Bruce Arnold

Critic of Public Affairs, writing about art, theatre, music and politics

For children's sake, vote No and reject this hollow care proposal

Were I a member of this or any previous government of this country I would be ashamed to use the description of 'the State as guardian of the common good' in respect of care of children. It is a sanctimonious and empty term in regard to the rest of the proposed Article, particularly where it is used specifically, "to provide the place of the parents in keeping children safe". But it is the hollowness of the concept of guardianship that makes me cringe.

Any narrative of the State's guardianship is full of woeful and terrible mistakes in respect of State care of children.

From the 1920s, when Peter Tyrrell's incarceration in Letterfrack began, up to the final closure of the industrial school system completed around 1970, the Irish State was knowingly guilty of appalling neglect through its failure to regulate.

Lack of food, clothing, education, coupled with physical and sexual abuse, were widespread throughout the system that then prevailed. Tens of thousands of children suffered.

Tyrrell was not criminal. He was just from an impoverished family. The family was a loving one. Letterfrack was anything but. Yet the State monitored an industrial school committal system without ever regulating its abuse by the Catholic Church which ran the institutions.

From 1970 to the 1990s the focus shifted to diocesan and family abuse. The State as "guardian of the common good" was derelict by not passing laws that penalised those who controlled or protected priests who abused. The State did the reverse, repealing the crime known as misprision of felony that made it an offence to conceal a felony and replacing it with a provision that did not extend to sexual offences.

From the 1990s the failure of the State became more complicated, with the church retreating behind the barricades of evasion of responsibility and the HSE demonstrating a lack of competence that endorses nothing so much as the overall embarrassment of our pretending that guardianship will get any better.

The referendum does not tell us how this miracle of change will be delivered, since it never has before, and making it happen now has not been defined. We never have long to wait, even in the modern era, before further examples of collective national embarrassment make us look round to see where the 'common good' has gone.

The referendum does not tell us. Nor will the legislation. The demand will manifest itself in lost, abused, abandoned children, in the future as it has done in the past.

Let me now turn to another series of absurdities that make a nonsense of the drafting of the new Article 42A. This is because those responsible for drafting the Article we vote on next Saturday totally ignored a comprehensive report of 700 pages dealing in detail with children's rights and putting forward ideas of far greater penetration and wisdom than the country is being asked to vote for. These suggested amendments are contained in the 1996 Report of the Constitution Review Group chaired by Ken Whitaker with a distinguished list of members, among them the chairperson of the Referendum Commission, Mrs Justice Mary Finlay Geoghegan.

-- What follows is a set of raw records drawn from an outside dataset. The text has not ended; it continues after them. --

Calculated properties

When Zr2IrZn (Fm-3m) (partner: Ru(0001)) is calculated with r2SCAN, the work of adhesion W_ad on Ru(0001) (r2SCAN) is 3.61 J m-2 and the wetting ratio with the ruthenium (0001) surface calculated using the r²SCAN meta-GGA is 0.642.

## KIO2F2 [Pca21]
r2SCAN results
B_0: 23 GPa

## RhCa2Ba2 [C2/m, monoclinic]
r2SCAN+rVV10 results
B_0: 14 GPa

## GaCu2Y3 [P-3m1, trigonal]
r2SCAN results
B_0: 73 GPa

## RuMn4W [F-43m, cubic]
r2SCAN results
B_0: 182 GPa

## Al2Sr3Si4 [C2/m, monoclinic]
r2SCAN results
B_0: 58 GPa

## hcp terbium [P6_3/mmc, hexagonal]
r2SCAN results
B_0: 41 GPa
measured: bulk modulus 39 GPa (293 K, adiabatic)

## V5Se4 [C2/m, monoclinic]
r2SCAN results
B_0: 61 GPa

## BiIn2Au8 [P-1, triclinic]
r2SCAN results
B_0: 83 GPa

## AlZnY [Pnma, orthorhombic]
r2SCAN results
B_0: 76 GPa

## PdRh3Ge2 [Pmc2_1, orthorhombic]
r2SCAN results
B_0: 198 GPa

## Cu4(NH3)(CN2)2 [P6_3mc, hexagonal]
r2SCAN results
B_0: 45 GPa

## Ga3MnMg2 [Cmcm, orthorhombic]
r2SCAN results
B_0: 63 GPa

## Ag3Mg4Ge [R-3m, rhombohedral]
r2SCAN results
B_0: 67 GPa

## Sr2YCu2FeO7 [Ima2]
r2SCAN+U results
B_0: 126 GPa

## GaCuMg [Imma, orthorhombic]
r2SCAN results
B_0: 89 GPa

## Sr3Nb4O12 [Im-3]
r2SCAN results
B_0: 185 GPa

[hybrid DFT (HSE06)] PbSnSTe (space group R3m), (11-20) surface, 4.3 Å film: calculated lowest direct band-gap energy E_dir = 1.881 eV
[hybrid DFT (HSE06)] wurtzite InN, (10-10) surface plane, 6.2 Å thick film: calculated lowest direct band-gap energy E_dir = 1.316 eV [observed: bulk InN (P63mc): band gap 0.7 eV (photoluminescence)]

Q: What does DFT (LDA) give for AgCu4Ni2Pt (Pmm2, orthorhombic) (remark: doubtful: it includes the strain energy of another functional's geometry)?
A: The ΔH_mix relative to Ni3AgCu4 (Pmm2) and Pt3AgCu4 (Pmm2) is -20.23 meV per atom.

Calculated properties

When CrNbCN (P4/mmm) is calculated with PBE (remark: not the ground state), the intraband plasma frequency ω$_p$ (E ∥ c) is 5.535 eV, the orientation-averaged ρλ product is 9.786 10⁻¹⁶ Ω m², the basal-plane resistivity scaling figure of merit (ρ$_{0λ}$) is 9.388 10⁻¹⁶ Ω m² and the out-of-plane (c-axis) ρλ product is 10.69 10⁻¹⁶ Ω m².
We ran MACE-MPA-0 (machine-learned potential) on MgZnO2 (P3m1) and found that its relative energy E$_{rel}$ (reference: P4/mmm structure) is -29.46 meV/atom.
We ran LDA on TiSi$_3$C$_4$ (P3m1) (remark: doubtful) and found that its average electronic part of the relative permittivity is 10.72 and its direction-averaged n(0) is 3.274.
When dyscrasite (Ag$_3$Sb) (Pmm2) is calculated with PBEsol, the N(E) within ~0.2 eV of E$_F$ is 0.293 states/eV per atom and the Fermi-surface average of v$_F$ is 8.845 10⁵ m/s.
We ran WC on InAlO$_3$ (R3c) (remark: doubtful) and found that its harmonic mean of the directional hole effective masses is 2.597 m₀.
When AlGaB$_2$N$_4$ (Amm2) (ε_[001] = +1%, uniaxial) is calculated with LDA, the electron effective mass is 0.48 m₀.
When Ag$_5$Pb$_2$O$_6$ (P-31m) (ε_[0001] = -1.2%, uniaxial) is calculated with PBE, the atomic volume is 15.8 Å³/atom. Experimentally, unstrained Ag5Pb2O6 (P-31m) has a volume of 15.03 Å³/atom (diffraction).
We ran PET-OMAD-S (machine-learned potential) on klockmannite CuSe (P63/mmc) (-1% uniaxial strain along [0001]) and found that its atomic volume is 19.2 Å³/atom. Measurements on unstrained CuSe (P63/mmc) find a volume of 19.31 Å³/atom (diffraction).
When ordered Hf$_{0.2}$Ti$_{0.8}$Se$_2$ (P-3m1) (-2.4% isotropic strain within the (0001) plane) is calculated with optB88-vdW, the N(E) within ~0.4 eV of E$_F$ is 0.279 states/eV per atom, the total energy per atom referenced to zero strain is 11.45 meV/atom and the mean in-plane stress σ$_∥$ (positive = tensile) is -3.366 GPa.
When SrHfTa$_2$O$_8$ (Cm) (+0.75% isotropic strain within the (001) plane) is calculated with SevenNet-0 (machine-learned potential), the atomic volume is 14.5 Å³/atom.
When Tl$_2$LaLuS$_4$ (C2/m) (with the lattice vectors of Cs$_2$LaLuS$_4$) is calculated with r2SCAN, the harmonic mean of the directional hole effective masses is 0.651 m₀.
When Mg2CdSn5Se8 (Pm) (+2.4% biaxial strain in the (001) plane) is calculated with rev-vdW-DF2, the atomic volume is 28.7 Å³/atom.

They pondered the Constitution as it applied to children and came up with practical proposals. These would have sensibly fitted in with a new and better-drafted Article. These included the following rights: that children would be registered and named at birth and given the right to know and be cared for by their parents. In the case of a non-marital child, this obligation would be on both parents. In the event of such adoption there would be regulation on the time and manner in which children would be entitled to this information about their birth parents.

Wisely, the Whitaker Group recognised that the ponderous 'inalienable' and 'imprescriptible' rights have been superseded by 'human rights' now a well-documented, widely recognised and respected form of protection of the person.

It was not on a whim that the removal of these terms -- solidly and ludicrously present in Article 42Ai and 42A2.i -- was put forward as a significant change. The Group recognised that these words had given rise to a tilting of the balance in favour of the autonomy of the family to the possible detriment of individual members of families.

We need to stop this referendum because it seriously harms the prospects for a better, more coherent and more comprehensive protection of the child. There will be plenty of room left over for failure. After almost a century of failure what confidence could we have in the success now promised on foot of such a demonstrably flawed document as the one we vote on. For the sake of the future vote No.